Let $X\subset\mathbb{R}^n$ be a bounded connected $\mathcal{C}^1$ embedded k dimensional manifold (k<n ); i.e., for each x∈X , there exists an open (in the subspace topology) neighborhood $U_x$ of x which is diffeomorphic to the unit open ball in $\mathbb{R}^k$ . Must the topological boundary ∂X of X be a set (possibly empty, of course) of Lebesgue measure zero in $\mathbb{R}^n$? Equivalently, must cl(X) be a set of Lebesgue measure zero? If so, how does one prove it?

Answer 1

To convert my comments to an answer:

1. Start with an Osgood curve $J\subset {\mathbb C}$. (An Osgood curve is a Jordan curve in the plane that has positive 2d Lebesgue measure.) By the Jordan-Schoenflies theorem, $J$ bounds an open topological disk $U\subset {\mathbb C}$.

2. Let $D$ be the open unit disk (centered at the origin) in ${\mathbb C}$. Let $f: D\to U$ be a Riemann mapping (a conformal diffeomorphism).

3. By Caratheodory's theorem, $f$ extends to a homeomorphism between the closures of $D$ and $U$.

4. Now, let $S\subset D$ be a $C^\infty$ spiral in $D$, diffeomorphic to ${\mathbb R}$, such that the closure of $S$ consists of the union of $S$ itself, the unit circle $\partial D$ and the center of $D$.

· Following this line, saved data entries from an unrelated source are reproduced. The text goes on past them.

Computed values

Crystal & Symmetry & Functional & Result \\
\hline
lead metagermanate & No. 148 & r2SCAN & m*$_{DOS}$,e 3.36 mₑ; m*$_e$ along the lightest axis 0.88 mₑ; m*$_e$ along the heaviest axis 0.98 mₑ; energy of the next band above the CBM at the same k-point, relative to the CBM 0.94 eV; m*$_{DOS}$,h 0.99 mₑ; m$_h$* along the lightest direction 0.62 mₑ \\
CaPbBr4 & P21212 & r2SCAN & m*$_{DOS}$,e 2.44 mₑ; m*$_e$ along the lightest axis 1.10 mₑ; m*$_e$ along the heaviest axis 1.61 mₑ; energy of the next band above the CBM at the same k-point, relative to the CBM 0.22 eV; m*$_{DOS}$,h 2.83 mₑ; m$_h$* along the lightest direction 1.17 mₑ \\
BaZn2ThO5 & P4/mmm & r2SCAN & m*$_{DOS}$,e 0.34 mₑ; m*$_e$ along the lightest axis 0.30 mₑ; m*$_e$ along the heaviest axis 0.45 mₑ; energy of the next band above the CBM at the same k-point, relative to the CBM 1.50 eV; m*$_{DOS}$,h 2.56 mₑ; m$_h$* along the lightest direction 0.75 mₑ \\
PbSnI$_4$ & No. 10 & r2SCAN & m*$_{DOS}$,e 0.43 mₑ; m*$_e$ along the lightest axis 0.27 mₑ; m*$_e$ along the heaviest axis 1.39 mₑ; energy of the next band above the CBM at the same k-point, relative to the CBM 0.71 eV; m*$_{DOS}$,h 1.22 mₑ; m$_h$* along the lightest direction 0.68 mₑ \\
germanium(II) bromide & No. 166 & r²SCAN+D4 & m*$_{DOS}$,e 0.55 mₑ; minimum interband spacing to the next-higher band over near-edge electron states 1.07 eV; m*$_e$ along the lightest axis 0.30 mₑ; m*$_e$ along the heaviest axis 2.15 mₑ; energy of the next band above the CBM at the same k-point, relative to the CBM 1.18 eV; m*$_{DOS}$,h 6.97 mₑ \\
AuCrSeS & No. 160 & r2SCAN & m*$_{DOS}$,e 2.20 mₑ; m*$_e$ along the lightest axis 0.59 mₑ; m*$_e$ along the heaviest axis 0.73 mₑ; energy of the next band above the CBM at the same k-point, relative to the CBM 0.84 eV; m*$_{DOS}$,h 0.95 mₑ; m$_h$* along the lightest direction 0.50 mₑ \\
Li2In2GeSe6 & Cc & r²SCAN+rVV10 & m*$_{DOS}$,e 0.34 mₑ; m*$_e$ along the lightest axis 0.33 mₑ; m*$_e$ along the heaviest axis 0.36 mₑ; energy of the next band above the CBM at the same k-point, relative to the CBM 0.49 eV; m*$_{DOS}$,h 1.70 mₑ; m$_h$* along the lightest direction 0.94 mₑ \\
BiI$_2$Br & No. 71 & r²SCAN+D4 & m*$_{DOS}$,e 1.19 mₑ; minimum interband spacing to the next-higher band over near-edge electron states 2.07 eV; m*$_e$ along the lightest axis 0.07 mₑ; energy of the next band above the CBM at the same k-point, relative to the CBM 2.26 eV; m*$_{DOS}$,h 2.73 mₑ; minimum VB1–VB2 splitting over states near the VBM 0.18 eV \\
Sr$_3$PbS$_4$ & No. 139 & r2SCAN & m*$_{DOS}$,e 0.63 mₑ; m*$_e$ along the lightest axis 0.19 mₑ; m*$_e$ along the heaviest axis 2.10 mₑ; energy of the next band above the CBM at the same k-point, relative to the CBM 0.28 eV; m*$_{DOS}$,h 0.93 mₑ; m$_h$* along the lightest direction 0.20 mₑ \\
zinc phosphorus triselenide & No. 148 & r2SCAN & m*$_{DOS}$,e 0.25 mₑ; m*$_e$ along the lightest axis 0.15 mₑ; m*$_e$ along the heaviest axis 0.75 mₑ; energy of the next band above the CBM at the same k-point, relative to the CBM 0.75 eV; m*$_{DOS}$,h 3.39 mₑ; m$_h$* along the lightest direction 0.50 mₑ \\
copper zinc silicon selenide & No. 82 & r2SCAN & m*$_{DOS}$,e 0.14 mₑ; m*$_e$ along the lightest axis 0.15 mₑ; m*$_e$ along the heaviest axis 0.15 mₑ; energy of the next band above the CBM at the same k-point, relative to the CBM 0.91 eV; m*$_{DOS}$,h 1.51 mₑ; m$_h$* along the lightest direction 0.79 mₑ \\
AgAuCl2 & C2/m & r2SCAN & m*$_{DOS}$,e 0.57 mₑ; m*$_e$ along the lightest axis 0.28 mₑ; m*$_e$ along the heaviest axis 0.96 mₑ; energy of the next band above the CBM at the same k-point, relative to the CBM 3.24 eV; m*$_{DOS}$,h 2.89 mₑ; m$_h$* along the lightest direction 0.80 mₑ \\
thallium bismuth disulfide & No. 166 & r²SCAN+rVV10 & m*$_{DOS}$,e 0.24 mₑ; m*$_e$ along the lightest axis 0.19 mₑ; m*$_e$ along the heaviest axis 0.25 mₑ; energy of the next band above the CBM at the same k-point, relative to the CBM 1.51 eV; m*$_{DOS}$,h 0.23 mₑ; m$_h$* along the lightest direction 0.22 mₑ \\
RbZnP & No. 129 & r²SCAN+rVV10 & m*$_{DOS}$,e 0.40 mₑ; m*$_e$ along the lightest axis 0.17 mₑ; m*$_e$ along the heaviest axis 2.39 mₑ; energy of the next band above the CBM at the same k-point, relative to the CBM 1.01 eV; m*$_{DOS}$,h 2.01 mₑ; m$_h$* along the lightest direction 0.34 mₑ \\
LiCaSb & No. 62 & r²SCAN+rVV10 & m*$_{DOS}$,e 0.89 mₑ; m*$_e$ along the lightest axis 0.25 mₑ; m*$_e$ along the heaviest axis 1.07 mₑ; energy of the next band above the CBM at the same k-point, relative to the CBM 0.59 eV; m*$_{DOS}$,h 0.35 mₑ; m$_h$* along the lightest direction 0.15 mₑ \\
NaTlO$_2$ & No. 166 & r2SCAN & m*$_{DOS}$,e 0.26 mₑ; m*$_e$ along the lightest axis 0.26 mₑ; m*$_e$ along the heaviest axis 0.29 mₑ; energy of the next band above the CBM at the same k-point, relative to the CBM 4.82 eV; m*$_{DOS}$,h 5.33 mₑ; m$_h$* along the lightest direction 2.06 mₑ \\
PtGeTe & No. 29 & r²SCAN+rVV10 & m*$_{DOS}$,e 0.79 mₑ; m*$_e$ along the lightest axis 0.38 mₑ; m*$_e$ along the heaviest axis 0.80 mₑ; energy of the next band above the CBM at the same k-point, relative to the CBM 0.44 eV; m*$_{DOS}$,h 0.70 mₑ; m$_h$* along the lightest direction 0.18 mₑ \\
KAuTe$_2$ & No. 127 & r²SCAN+rVV10 & m*$_{DOS}$,e 4.89 mₑ; m*$_e$ along the lightest axis 0.24 mₑ; m*$_e$ along the heaviest axis 2.81 mₑ; energy of the next band above the CBM at the same k-point, relative to the CBM 0.02 eV; m*$_{DOS}$,h 3.08 mₑ; m$_h$* along the lightest direction 0.74 mₑ \\
YSI & No. 59 & r²SCAN+D4 & m*$_{DOS}$,e 3.53 mₑ; minimum interband spacing to the next-higher band over near-edge electron states 0.03 eV; m*$_e$ along the lightest axis 1.06 mₑ; m*$_e$ along the heaviest axis 3.64 mₑ; energy of the next band above the CBM at the same k-point, relative to the CBM 0.14 eV; m*$_{DOS}$,h 2.07 mₑ \\
CaMnZnAs2 & P3m1 & r2SCAN & m*$_{DOS}$,e 2.01 mₑ; m*$_e$ along the lightest axis 0.53 mₑ; m*$_e$ along the heaviest axis 4.38 mₑ; energy of the next band above the CBM at the same k-point, relative to the CBM 0.21 eV; m*$_{DOS}$,h 0.55 mₑ; m$_h$* along the lightest direction 0.28 mₑ \\
RbTlBi$_2$S$_4$ & No. 166 & r2SCAN & m*$_{DOS}$,e 0.35 mₑ; m*$_e$ along the lightest axis 0.19 mₑ; m*$_e$ along the heaviest axis 1.86 mₑ; energy of the next band above the CBM at the same k-point, relative to the CBM 0.49 eV; m*$_{DOS}$,h 1.80 mₑ; m$_h$* along the lightest direction 0.95 mₑ \\
alpha-zirconium nitride iodide & - & r2SCAN & m*$_{DOS}$,e 1.25 mₑ; electron effective mass along the lightest direction (r2SCAN) 0.31 mₑ; energy of the next band above the CBM at the same k-point, relative to the CBM 1.80 eV; m*$_{DOS}$,h 0.70 mₑ; m$_h$* along the lightest direction 0.19 mₑ; hole effective mass in the heaviest direction 1.76 mₑ \\
Ba$_3$SnS$_4$ & No. 160 & r²SCAN+rVV10 & m*$_{DOS}$,e 2.20 mₑ; m*$_e$ along the lightest axis 0.75 mₑ; m*$_e$ along the heaviest axis 0.93 mₑ; energy of the next band above the CBM at the same k-point, relative to the CBM 0.11 eV; m*$_{DOS}$,h 0.41 mₑ; m$_h$* along the lightest direction 0.36 mₑ \\
Ag$_2$Hg$_7$P$_8$Br$_6$ & No. 12 & r2SCAN & m*$_{DOS}$,e 1.00 mₑ; m*$_e$ along the lightest axis 0.37 mₑ; m*$_e$ along the heaviest axis 2.52 mₑ; energy of the next band above the CBM at the same k-point, relative to the CBM 0.96 eV; m*$_{DOS}$,h 1.59 mₑ; m$_h$* along the lightest direction 0.44 mₑ \\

If you want a concrete equation, consider the polar coordinates $(r,\theta)$ in $D$, where $0\le r<1$, $\theta\in {\mathbb R})$. Take the function $$ \sigma: {\mathbb R}\to D, $$ $$ \sigma(\theta)= \left(\frac{2}{\pi}\arctan(\theta) +1, \theta\right). $$ (Here I am using the principal branch of $\arctan$.) Then $S$ is the image of $\sigma$.

5. Lastly, take $M=f(S)\subset U$. Then $M$ is a connected 1-dimensional submanifold of the plane and the "topological boundary" (aka the "frontier") of $M$ contains the Osgood curve $J$. In particular, it has positive 2d Lebesgue measure.